The meaning of the word relax and the other language employed in the amendment under consideration must be gauged in the light of its legislative history, the circumstances obtaining at the time of its passage, and the evils it sought to correct. 39 Tex. Jur. 229 et seq. And whenever the legislative purpose is ascertained, the significance of words used may be restricted or enlarged in order to effectuate that purpose and to give the the act the meaning which the lawmakers manifestly intended. State v. Standard Oil Co., 130 Texas 313, 107 S. W. (2d) 550. Giving effect to these principles, it appears clear that this statute has the import ascribed to it by the district court. It would virtually empty the- legislation of meaning for a railroad company, as in this case, to demonstrate to the Commission indisputably that certain intrastate passenger train services are losing heavily and still be denied any measure of relaxation of the Commission requirement that these onerous operations be continued.

Indeed, this is the interpretation which the Attorney General *547and the Railroad Commission originally gave to the 1938 act. Shortly after the amendment became effective, the Commission requested the Attorney General" for an opinion as to whether it was compelled by the enactment to grant “authority to railway companies making applications for such relief to discontinue passenger train service” when the evidence demonstrated “that on any railroad, or part, or portion or branch thereof, passenger service as frequent as one train each day, Sundays excepted, with the passenger traffic offered and reasonably to be expected, does not and will not pay the cost of such service plus a reasonable return upon the property employed in the rendition of such service.”

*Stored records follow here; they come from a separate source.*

Simulation summary

Mn2ZrSe4 (space group P4122, #91) by r2SCAN -> mean electron mass 0.40 m_e
Cm2O2(CO3) (space group Cmcm, #63) by r2SCAN -> mean electron mass 1.50 m_e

crystal & symmetry & case & theory & result & measured \\
\hline
rock-salt LiCl & Fm-3m & - & PBE0 & static dielectric constant 14.2 & static permittivity 11.1 \\
L12 FeNi3 & Pm-3m & - & rVV10 & spin moment per Fe atom 2.87 Bohr magnetons; spin moment per Ni atom 0.69 Bohr magnetons & ordered moment 2.97 μB (for Fe, neutron diffraction), ordered moment 0.62 μB (for Ni, neutron diffraction) \\
rock-salt TiN & Fm-3m & - & BEEF-vdW & formation energy from the elements -1.64 eV per atom & formation enthalpy -338 kJ/mol (rock-salt (B1), 293 K) \\
orthorhombic La₄FeSb₂Se₁₀ & Pbcm, no. 57 & - & PBEsol & lattice parameter a 15.495 Å; lattice parameter b 7.815 Å; c-axis lattice parameter 13.575 Å & a = 15.596, b = 7.869, c = 13.96 Å (293 K, diffraction, on the paper's own axes) \\
monoclinic InSb₂Se₄Br & C2/m, no. 12 & - & vdW-DF3-opt2 & average volume per atom 27.5 Å^3/atom & volume 27.35 Å³/atom (293 K, diffraction) \\
cubic GdPd₃ & Pm-3m, no. 221 & - & AM05 & formation energy from the elements -0.84 eV per atom & formation enthalpy -319 kJ/mol, or -0.826 eV/atom (powder, direct synthesis calorimetry) \\
double perovskite Cs₂NaFeCl₆ & Fm-3m, no. 225 & - & vdW-DF-cx & lattice parameter a 10.300 Å & a = 10.34 Å (300 K, diffraction) \\
cubic Lu₂O₃ & Ia-3, no. 206 & - & optB86b-vdW & bulk modulus B_0 157 GPa & bulk modulus 144 GPa (powder, equation of state) \\
willemite-type Zn₂GeO₄ & - & structure relaxed at the r²SCAN level & G0W0 from r²SCAN & calculated energy band gap 4.88 eV & band gap 4.9 eV (300 K) \\
cubic Cr₂₃C₆ & Fm-3m, no. 225 & - & PBE0 & formation energy from the elements 0.20 eV per atom & formation enthalpy -87.2 kcal/mol, or -0.13 eV/atom (298 K) \\
zircon TbVO₄ & - & - & SCAN & lattice parameter a 7.121 Å; c-axis lattice parameter 6.277 Å & a = 7.183, c = 6.331 Å (tetragonal zircon, diffraction) \\
melilite-type Ca₂ZnSi₂O₇ & - & - & r²SCAN+rVV10 & average volume per atom 12.5 Å^3/atom & volume 12.80 Å³/atom (diffraction) \\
DFT results

Ag2CuAl5 in Cmmm, -2.25% biaxial strain in the (010) plane, other dimensions held; PBEsol; density of states within about 0.2 eV of the Fermi energy: 0.335 states/eV per atom; strain energy E$_{s}$: 13.51 meV atom⁻¹; mean in-plane normal stress in the tension-positive convention: -6.451 GPa
orthorhombic Nb$_{2}$TiN$_{3}$ in Immm, -1.5% equibiaxial strain in (100); r2SCAN; density of states within about 0.2 eV of the Fermi energy: 0.417 states/eV per atom; strain energy E$_{s}$: 8.587 meV atom⁻¹; mean in-plane normal stress in the tension-positive convention: -9.151 GPa
TiAuNiGa in F-43m; LAK; density of states within about 0.2 eV of the Fermi energy: 0.577 states/eV per atom; mean Fermi velocity ⟨v$_{F}$⟩: 4.247 10⁵ m/s
cubic CaZn in Pm-3m; LDA; density of states within about 0.2 eV of the Fermi energy: 0.668 states/eV per atom; mean Fermi velocity ⟨v$_{F}$⟩: 6.012 10⁵ m/s
GaSnBi in I4mm, +1% biaxial strain in the (100) plane; PBEsol; density of states within about 0.2 eV of the Fermi energy: 0.511 states/eV per atom; mean Fermi velocity ⟨v$_{F}$⟩: 11.04 10⁵ m/s; mean in-plane normal stress in the tension-positive convention: 0.563 GPa
cubic Sc$_{6}$MgZnO$_{2}$ in Fm-3m; rMS-RPBEl; density of states within about 0.2 eV of the Fermi energy: 0.481 states/eV per atom
trigonal Mg$_{2}$VO$_{3}$ in P-3m1; LDA; density of states within about 0.2 eV of the Fermi energy: 0.287 states/eV per atom
monoclinic Rh$_{2}$FeSe$_{6}$ in C2/m; AM05 (remark: doubtful: the average over energy may be far from the value at the Fermi level itself, and can even change the other way); density of states within about 0.2 eV of the Fermi energy: 0.366 states/eV per atom
tetragonal MnRu$_{2}$PtNi$_{4}$ in P4/mmm; PBEsol; density of states within about 0.2 eV of the Fermi energy: 1.486 states/eV per atom; spin polarization around the Fermi energy: 15.08 %; largest local spin magnetic moment μ$_{spin}$: 2.559 μ_B; magnetocrystalline anisotropy energy (positive for an easy axis): 0.115 meV atom⁻¹; E$_{MCA}$/V (easy axis positive): 1.546 MJ/m³; orbital magnetic moment μ$_{L}$ of the most magnetic species: 0.037 μ_B
orthorhombic PdPb in Cmcm; LAK; density of states within about 0.2 eV of the Fermi energy: 0.603 states/eV per atom; mean Fermi velocity ⟨v$_{F}$⟩: 7.331 10⁵ m/s
rock-salt GaTe; r2SCAN+D4; density of states within about 0.2 eV of the Fermi energy: 0.375 states/eV per atom; mean Fermi velocity ⟨v$_{F}$⟩: 11.93 10⁵ m/s
monoclinic Al$_{4}$N$_{2}$PSb in Cm, at the lattice parameters of Ga$_{4}$N$_{2}$PSb; r2SCAN+rVV10; density of states within about 0.2 eV of the Fermi energy: 0.220 states/eV per atom
orthorhombic TiCrAs$_{2}$ in Pmc2$_{1}$; BLYP; density of states within about 0.2 eV of the Fermi energy: 0.746 states/eV per atom; spin polarization around the Fermi energy: -11.51 %; largest local spin magnetic moment μ$_{spin}$: 2.139 μ_B
CaF2-type NiSi$_{2}$; r2SCAN; density of states within about 0.2 eV of the Fermi energy: 0.274 states/eV per atom; mean Fermi velocity ⟨v$_{F}$⟩: 6.757 10⁵ m/s; Hill shear modulus: 58.97 GPa; E$_{Hill}$: 157.9 GPa; second-order elastic constant C$_{11}$: 206.1 GPa; second-order elastic constant C$_{12}$: 141.8 GPa
orthorhombic WRh$_{2}$Co in Cmcm; r2SCAN; density of states within about 0.2 eV of the Fermi energy: 0.841 states/eV per atom
tetragonal LaReIn$_{5}$ in P4/mmm; r2SCAN; density of states within about 0.2 eV of the Fermi energy: 0.486 states/eV per atom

First-principles data

Q: What does r2SCAN+rVV10 give for Sn4Si4C5Ge3 (P3m1, trigonal) (ε_biax = -1.2% in the (0001) plane)?
A: The density of states within about 0.4 eV of the Fermi energy is 0.135 states/eV per atom.

Task: estimate the PET-OMat-S (machine-learned potential) result for Mn3Fe3Pb2 (P-6m2, hexagonal) (remark: without LO-TO splitting).
Answer: highest phonon wavenumber at q = 0 (without LO–TO splitting) 245 cm^-1

Task: estimate the r2SCAN+rVV10 result for HfPtS2Se2 (P2/m, monoclinic) (+2.25% shear, axes [001] and [010]).
Answer: theoretical direct band gap 1.015 eV

Task: estimate the DFT (r2SCAN) result for wurtzite tin monocarbide (P63mc, hexagonal) (initialized in the wurtzite phase).
Answer: formation enthalpy 0.69 eV/atom

Q: What does PW91 give for AlB2N2P (Cm)?
A: The CBM effective mass is 0.71 m0.

Q: What does optB88-vdW give for GeC3O8 (C2, monoclinic)?
A: The CBM effective mass is 0.89 m0.

Task: estimate the hybrid DFT (HSE06) result for YTaO4 (yttrium orthotantalate) (P-4m2, tetragonal).
Answer: theoretical direct band gap 4.262 eV
When YTaO4 (C2/c) is measured, the optical gap is 5.0 eV (single crystal, absorption edge from Tauc plots of polarized transmittance).

Task: estimate the DFT (LDA) result for V2S5 (vanadium(V) sulfide) (Cmmm, orthorhombic) (pressure: 0.5 GPa) (remark: doubtful).
Answer: cell volume per atom 20.3 Å^3/atom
DFT results

Task: estimate the TM result for ordered BeSe0.4Te0.6 in I-4m2.
Answer: hole mass (harmonic mean over directions) 0.339 m_e

Task: estimate the DFT (r2SCAN) result for Cd4HgS4Te in Imm2 (biaxially strained by +2% in the (001) plane).
Answer: volume 27.5 Å³/atom

Q: What does PET-OMAD-S (machine-learned potential) give for Ti2Pd2InGa in P-6m2?
A: The lowest optical phonon at the zone centre (negative if imaginary) is 61.03 cm⁻¹.

Task: estimate the DFT (r2SCAN) result for YScTi in I4mm (keeping the YScZr lattice).
Answer: resistivity times mean free path, ρλ (in the basal plane) 11.63 10⁻¹⁶ Ω m² and resistivity times mean free path, ρλ (along c) 39.19 10⁻¹⁶ Ω m²

Q: What does vdW-DF3-opt1 give for Ti2Cr in Cmcm?
A: The volume is 14.6 Å³/atom.

Task: estimate the optB88-vdW result for ScPtPdIn in F-43m.
Answer: energy of formation -0.92 eV/atom

Q: What does DFT (r2SCAN) give for beryllium selenide in P42/mnm ([001] axis strained uniaxially by -2%)?
A: The mean transverse strain is 0.517 %.

Q: What does DFT (r2SCAN) give for MgCdSi2Sb4 in I-4?
A: The calculated band gap is 0.99 eV.

Q: What does OFR2 give for TiPdNiSn in F-43m?
A: The energy of formation is -0.48 eV/atom.

Q: What does DFT (r2SCAN) give for SrAg4 in I4/mmm?
A: The volume is 22.3 Å³/atom.

Q: What does DFT (PBEsol) give for ordered PbGe0.5Sn0.5 in P3m1 (biaxially strained by -0.8% in the (0001) plane)?
A: The volume is 34.4 Å³/atom.

Q: What does PET-OMat-S (machine-learned potential) give for MgZr3Ti2 in P4/mmm?
A: The energy of formation is 0.02 eV/atom.

Q: What does DFT (PBEsol) give for Ag2MgSiS3Se in Cm?
A: The elastic Debye temperature is 241.6 K.

Task: estimate the DFT (LDA) result for Hg3ZnSTe3 in R3m.
Answer: lowest optical phonon at the zone centre (negative if imaginary) 16.76 cm⁻¹

Task: estimate the hybrid DFT (HSE06) result for BaCaPCl in R3m.
Answer: calculated smallest direct gap 2.212 eV

Q: What does hybrid DFT (HSE06) give for Mg2Cd2STe3 in Pmm2?
A: The calculated band gap is 1.93 eV.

The Attorney General’s opinion, in response to this Commission inquiry, reads in part:

“The obvious purpose of this legislative act was to remove from the statutes an arbitrary requirement of minimum service which has, within recent years, proven in many instances to impose an unreasonable burden upon railways. The Legislature has, by this means, vested the Commission with the discretion and power, by proper orders, of removing these illegal burdens. * * *
“It is my judgment that should the Commission determine, after hearing, that existing train service requirements were resulting in a loss to a railway and should, nevertheless, refuse to relax such service requirements, that such refusal on the part of the Commission would be against the plain provisions of the act in question.” (Opinions of the Attorney General, Book 350, p. 412.)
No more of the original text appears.